(INSTRUCTIONS TO FOLLOW): Character for character, give back every line below.

(DATA PROVIDED):
* * * * * * * * *

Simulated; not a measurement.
{"formula": "RhInSn", "space_group": "I4/mmm", "property": "Bader charges", "method": {"name": "r²SCAN, with Bader's analysis of the density", "program": "our DFT code", "known_error": "In our tests on over 100 crystals, our DFT code's and VASP's mean charges of an element differed by 0.01 e in the median, and by about 0.3 e at most, in perchlorates, where our DFT code's match a calculation with all the electrons."}, "notes": ["A Bader charge is not an oxidation state: in a salt it's usually smaller, and in an alloy it also counts how the atoms share the space.", "Our own script averages the atoms' charges, and gives any maximum of the density on a bond between two like atoms of a non-metal or metalloid to those atoms.", "Electrons between the atoms, as in an electride, count as an atom's unless the density has a maximum there.", "The values leave out spin–orbit coupling."], "structure": {"cell": {"a": 4.459, "c": 12.743}, "sites": [["Rh", "4e", 0, 0, 0.1238], ["In", "4c", 0, 0.5, 0], ["Sn", "4d", 0, 0.5, 0.25]], "relaxed_in": "r²SCAN", "starting_structure": "a calculated one, made by putting other elements into a structure from the Materials Project or the Crystallography Open Database and relaxing it with the learned potential PET-OMat"}, "values": {"mean_charges_e": {"Rh": -0.92, "In": 0.41, "Sn": 0.51}, "mean_basin_volumes_Å3": {"Rh": 20.6, "In": 21.3, "Sn": 21.4}}, "ground_state": {"method": "r²SCAN", "program": "our DFT code", "energy_above_hull_meV_per_atom": 48, "magnetic_order": "none"}, "run_times": {"this_property": ["Our DFT code, r²SCAN single point with Bader charges (6 atoms, 800 k-points): 13 s on 4 vCPUs (AMD EPYC)."]}}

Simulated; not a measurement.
{"formula": "CsSnCl3", "space_group": "Pm-3m", "property": "the band gap as a Kohn–Sham gap plus an explicit derivative discontinuity", "method": {"name": "the GLLB-SC potential, starting from the crystal as relaxed in r²SCAN+rVV10", "program": "GPAW 26.7.0", "run_in": "GLLB-SC", "in_general": "Kuisma and colleagues' potential (2010) models exact exchange, and jumps when an electron is added. It runs self-consistently on the ground state's structure, in any antiferromagnetic order, without spin–orbit coupling. Against measured gaps (Tran and Blaha's list, 2017), at measured cells, ours err by 0.35 eV without bias for 29 common s–p semiconductors. They average 0.8 eV too high for 19 wide-gap insulators, and 0.9 too low for four copper(I) compounds. GPAW gives the levels and the discontinuity, and our own scripts find the band edges. Any check in JDFTx uses pseudopotentials from an atomic solver of our own, since it can't read GPAW's files."}, "structure": {"cell": {"a": 5.521}, "sites": [["Cs", "1a", 0, 0, 0], ["Sn", "1b", 0.5, 0.5, 0.5], ["Cl", "3c", 0, 0.5, 0.5]], "relaxed_in": "r²SCAN+rVV10", "starting_structure": "a calculated one from the Materials Project"}, "values": {"band_gap_in_GLLB-SC_in_eV": 1.39, "excess_of_the_least_direct_gap_over_the_band_gap_in_GLLB-SC_in_eV": 0}, "notes_on_the_results": {"notes": ["Band gap in GLLB-SC, by GPAW, on the structure that r²SCAN+rVV10 gave: 1.39 eV, direct, at R.", "The Kohn–Sham levels lie 1.02 eV apart, and the derivative discontinuity raises the empty ones by 0.37 eV.", "Band gap in r²SCAN+rVV10 itself, by our DFT code in the ground state: 0.81 eV, direct, at R."]}, "run_times": {"this_calculation": ["GPAW, GLLB-SC ground state and band-edge search (5 atoms, 108 k-points): 48 s on 16 vCPUs (AMD EPYC)."]}}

* * * * * * * * *

(RESULT):
Simulated; not a measurement.
{"formula": "RhInSn", "space_group": "I4/mmm", "property": "Bader charges", "method": {"name": "r²SCAN, with Bader's analysis of the density", "program": "our DFT code", "known_error": "In our tests on over 100 crystals, our DFT code's and VASP's mean charges of an element differed by 0.01 e in the median, and by about 0.3 e at most, in perchlorates, where our DFT code's match a calculation with all the electrons."}, "notes": ["A Bader charge is not an oxidation state: in a salt it's usually smaller, and in an alloy it also counts how the atoms share the space.", "Our own script averages the atoms' charges, and gives any maximum of the density on a bond between two like atoms of a non-metal or metalloid to those atoms.", "Electrons between the atoms, as in an electride, count as an atom's unless the density has a maximum there.", "The values leave out spin–orbit coupling."], "structure": {"cell": {"a": 4.459, "c": 12.743}, "sites": [["Rh", "4e", 0, 0, 0.1238], ["In", "4c", 0, 0.5, 0], ["Sn", "4d", 0, 0.5, 0.25]], "relaxed_in": "r²SCAN", "starting_structure": "a calculated one, made by putting other elements into a structure from the Materials Project or the Crystallography Open Database and relaxing it with the learned potential PET-OMat"}, "values": {"mean_charges_e": {"Rh": -0.92, "In": 0.41, "Sn": 0.51}, "mean_basin_volumes_Å3": {"Rh": 20.6, "In": 21.3, "Sn": 21.4}}, "ground_state": {"method": "r²SCAN", "program": "our DFT code", "energy_above_hull_meV_per_atom": 48, "magnetic_order": "none"}, "run_times": {"this_property": ["Our DFT code, r²SCAN single point with Bader charges (6 atoms, 800 k-points): 13 s on 4 vCPUs (AMD EPYC)."]}}

Simulated; not a measurement.
{"formula": "CsSnCl3", "space_group": "Pm-3m", "property": "the band gap as a Kohn–Sham gap plus an explicit derivative discontinuity", "method": {"name": "the GLLB-SC potential, starting from the crystal as relaxed in r²SCAN+rVV10", "program": "GPAW 26.7.0", "run_in": "GLLB-SC", "in_general": "Kuisma and colleagues' potential (2010) models exact exchange, and jumps when an electron is added. It runs self-consistently on the ground state's structure, in any antiferromagnetic order, without spin–orbit coupling. Against measured gaps (Tran and Blaha's list, 2017), at measured cells, ours err by 0.35 eV without bias for 29 common s–p semiconductors. They average 0.8 eV too high for 19 wide-gap insulators, and 0.9 too low for four copper(I) compounds. GPAW gives the levels and the discontinuity, and our own scripts find the band edges. Any check in JDFTx uses pseudopotentials from an atomic solver of our own, since it can't read GPAW's files."}, "structure": {"cell": {"a": 5.521}, "sites": [["Cs", "1a", 0, 0, 0], ["Sn", "1b", 0.5, 0.5, 0.5], ["Cl", "3c", 0, 0.5, 0.5]], "relaxed_in": "r²SCAN+rVV10", "starting_structure": "a calculated one from the Materials Project"}, "values": {"band_gap_in_GLLB-SC_in_eV": 1.39, "excess_of_the_least_direct_gap_over_the_band_gap_in_GLLB-SC_in_eV": 0}, "notes_on_the_results": {"notes": ["Band gap in GLLB-SC, by GPAW, on the structure that r²SCAN+rVV10 gave: 1.39 eV, direct, at R.", "The Kohn–Sham levels lie 1.02 eV apart, and the derivative discontinuity raises the empty ones by 0.37 eV.", "Band gap in r²SCAN+rVV10 itself, by our DFT code in the ground state: 0.81 eV, direct, at R."]}, "run_times": {"this_calculation": ["GPAW, GLLB-SC ground state and band-edge search (5 atoms, 108 k-points): 48 s on 16 vCPUs (AMD EPYC)."]}}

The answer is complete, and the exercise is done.